After my first divination with Glenn, I had two dreams in which I was involved in rituals. As a result, I decided to perform a daily morning ritual, standing under a tree and reading aloud from the Hebrew prayer book we bought my daughter for her Bat Mitzvah. I started with the “Ma tovu”, which begins “How lovely are your tents, Ya’acov / how fine your encampments, Yisrael”.

The line that always lifted me was “And as for me, my prayer is for you, gentle one / May it be for you a time of desire”. Then I would read the whole prayer in Hebrew, and eventually I memorized the flowing, luscious words that dripped off my tongue.
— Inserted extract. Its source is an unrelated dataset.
-13.854], [-3.767, 5.268, -13.726], [-0.717, 0.769, -13.622], [-3.633, 8.081, -13.215], [-0.381, 3.409, -13.096], [-7.359, 5.284, -13.04], [-9.631, 7.568, -12.829], [-0.979, 6.165, -12.728], [1.394, 5.521, -11.738], [-1.98, 2.485, -11.722], [-7.768, 9.506, -11.628], [-3.379, 6.443, -11.396], [-3.797, 3.988, -11.407], [-6.146, 3.055, -11.307], [-4.876, 8.582, -11.333], [-9.638, 5.279, -11.096], [-7.82, 7.03, -11.031], [0.258, 3.552, -10.973], [-5.665, 5.255, -10.982], [-7.66, 4.942, -9.973], [-9.835, 7.294, -9.913], [-5.868, 7.132, -9.791], [-1.823, 1.308, -9.656], [-7.572, 10.866, -9.628], [-1.943, 6.79, -9.582], [0.023, 5.445, -9.572], [-3.942, 5.438, -9.446], [-9.592, 8.188, -7.72], [-1.882, 2.7, -7.723], [-7.679, 4.096, -7.742], [-1.95, 8.129, -7.664], [-5.756, 8.164, -7.682], [-7.654, 9.543, -7.686], [0.026, 4.104, -7.64], [-3.845, 4.006, -7.635], [-5.76, 6.786, -5.775], [-1.929, 6.786, -5.747], [-9.602, 6.813, -5.794], [-1.91, 1.365, -5.777], [-7.691, 5.441, -5.794], [-3.842, 5.421, -5.758], [-11.524, 5.451, -5.764], [0.003, 5.455, -5.738], [-7.693, 4.08, -3.846], [-3.846, 4.08, -3.846], [-7.693, 9.519, -3.846], [0.0, 4.08, -3.846], [-5.77, 8.159, -3.846], [-5.77, 2.72, -3.846], [-9.616, 8.159, -3.846], [-1.923, 2.72, -3.846], [-5.77, 6.8, -1.923], [-1.923, 6.8, -1.923], [-9.616, 6.8, -1.923], [-1.923, 1.36, -1.923], [-7.693, 5.44, -1.923], [-3.846, 5.44, -1.923], [-11.539, 5.44, -1.923], [0.0, 5.44, -1.923], [-7.693, 4.08, 0.0], [-3.846, 4.08, 0.0], [-7.693, 9.519, 0.0], [0.0, 4.08, 0.0], [-5.77, 8.159, 0.0], [-5.77, 2.72, 0.0], [-9.616, 8.159, 0.0], [-1.923, 2.72, 0.0], [-5.77, 6.8, 1.923], [-1.923, 6.8, 1.923], [-9.616, 6.8, 1.923], [-1.923, 1.36, 1.923], [-7.693, 5.44, 1.923], [-3.846, 5.44, 1.923], [-11.539, 5.44, 1.923], [0.0, 5.44, 1.923], [-7.693, 4.08, 3.846], [-3.846, 4.08, 3.846], [-7.693, 9.519, 3.846], [0.0, 4.08, 3.846], [-5.77, 8.159, 3.846], [-5.77, 2.72, 3.846], [-9.616, 8.159, 3.846], [-1.923, 2.72, 3.846], [-5.77, 6.801, 5.779], [-1.964, 6.864, 5.845], [-9.595, 6.715, 5.684], [-1.918, 1.368, 5.769], [-7.664, 5.377, 5.865], [-3.856, 5.445, 5.777], [-11.548, 5.412, 5.764], [-0.036, 5.527, 5.668], [1.866, 2.716, 7.472], [-0.005, 4.122, 7.479], [-7.716, 9.443, 7.661], [-1.924, 2.766, 7.662], [-3.86, 4.095, 7.712], [-5.741, 8.133, 7.72], [-1.916, 8.127, 7.905], [-7.709, 4.099, 7.937], [-9.794, 6.899, 9.42], [0.176, 5.39, 9.406], [3.718, 5.427, 9.516], [-5.751, 6.689, 9.581], [-1.888, 1.545, 9.682], [-3.734, 5.307, 9.737], [-1.779, 6.732, 9.936], [-7.84, 5.591, 9.941], [0.781, 3.39, 10.622], [-3.47, 3.372, 11.249], [-8.269, 9.577, 11.5], [-6.671, 7.605, 11.566], [-1.277, 2.647, 11.611], [-3.934, 8.49, 11.923], [-1.394, 7.616, 12.068], [-10.437, 6.468, 12.237], [-7.799, 5.681, 12.304], [-1.25, 5.044, 12.342], [1.256, 3.82, 12.726], [1.103, 6.415, 13.091], [-5.467, 4.636, 13.023], [-3.111, 3.542, 13.518], [-5.757, 7.148, 13.616], [3.322, 5.11, 13.655], [-8.358, 7.861, 13.737], [-5.623, 9.778, 14.078], [-3.165, 6.423, 14.025], [-0.52, 2.646, 14.252], [-4.738, 2.344, 15.195], [-7.232, 5.788, 15.372], [1.578, 4.286, 15.447], [-7.253, 8.732, 15.813], [-2.224, 1.49, 15.753], [-4.704, 5.069, 15.597], [0.169, 0.403, 16.224], [-2.418, 4.048, 16.235], [-4.964, 7.606, 16.255], [-9.042, 4.72, 16.856], [-0.105, 2.946, 16.919], [-2.614, 6.582, 16.83], [-9.026, 7.466, 17.231], [-0.113, 5.732, 17.294], [-6.366, 3.781, 17.245], [-6.903, 9.063, 18.445], [-1.767, 1.761, 18.46], [-4.261, 5.378, 18.408], [-10.748, 6.324, 18.773], [-1.743, 4.481, 18.827], [-4.266, 8.104, 18.744], [0.604, 3.459, 19.405], [-1.935, 7.028, 19.439], [-8.359, 5.224, 19.342], [-8.604, 7.787, 19.932], [0.394, 5.996, 20.104], [-5.986, 4.177, 19.925], [2.902, 5.092, 20.399], [-3.427, 3.25, 20.414], [-6.001, 6.924, 20.274], [-10.338, 6.664, 21.444], [-1.281, 4.77, 21.602], [-3.783, 8.386, 21.449], [1.256, 3.876, 22.047], [-1.268, 7.562, 22.041], [-7.691, 5.768, 21.804], [0.976, 6.408, 22.771], [-5.332, 4.759, 22.406], [-7.911, 8.263, 22.432]]}}], "notes_on_the_results": {"notes": ["in 1 of its 2 cells the two crystals have mixed, so the interface isn't abrupt: the barrier there is that of the mixed layer found, and not of the contact's own crystal and face, and the interface energy includes the heat of that reaction, as far as this thin cell and short search let it go", "the search could add or remove atoms at the chemical potentials given, as if from a reservoir, and the interface energy includes what that gained; had the two crystals been their only source, with pure elements left over, the same cells would give 0.99 J/m², or less if those elements reacted in turn"]}, "run_times": ["structure search with the learned potential PET-MAD, 4 runs (172 to 182 atoms): 941 to 1,595 s each on 16 vCPUs (AMD EPYC).", "r²SCAN relaxation in our DFT code, 2 runs (172 to 179 atoms): 161 to 167 s each on 16 vCPUs (AMD EPYC).", "r²SCAN single point in our DFT code (179 atoms): 1,595 s on 16 vCPUs (AMD EPYC).", "r²SCAN single point in our DFT code (172 atoms): 245 s on 16 vCPUs (Intel Xeon)."]}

Sometimes a phrase would get stuck in my mind, usually “el heyhal kodshekha beyiratekha”–which I cannot translate, but even not knowing exactly which English words they correspond to, I find them viscerally lovely.

I directed these words at God, but maybe the ancestors are in God or with God, or however you describe the other world, so maybe it fed them, although I was reciting mostly for myself, hoping to feel a connection with God.

Lately I have been reading the Bible. I don’t know any Greek or Aramaic—perhaps they are more eloquent than English. But the archaic phrasing of the King James Bible is also wildly compelling. The first lines I committed to memory were:

Lay up for yourselves treasures in heaven, where neither moth nor rust doth corrupt and thieves do not break through nor steal. / For where your treasure is, there will your heart be also. / The light of the body is the eye; / if therefore thine eye be single, thy whole body will be full of light.

I can’t recite those verses from Matthew without catching my breath.

As a writer, I am always striving for the right rhythm, for an arrangement of words that conveys both precision and elegance. Can I feed my ancestor, the Civil War diarist William Davies, by writing about him? Can he hear the words in my mind, or do I have to read aloud to him? Is he listening?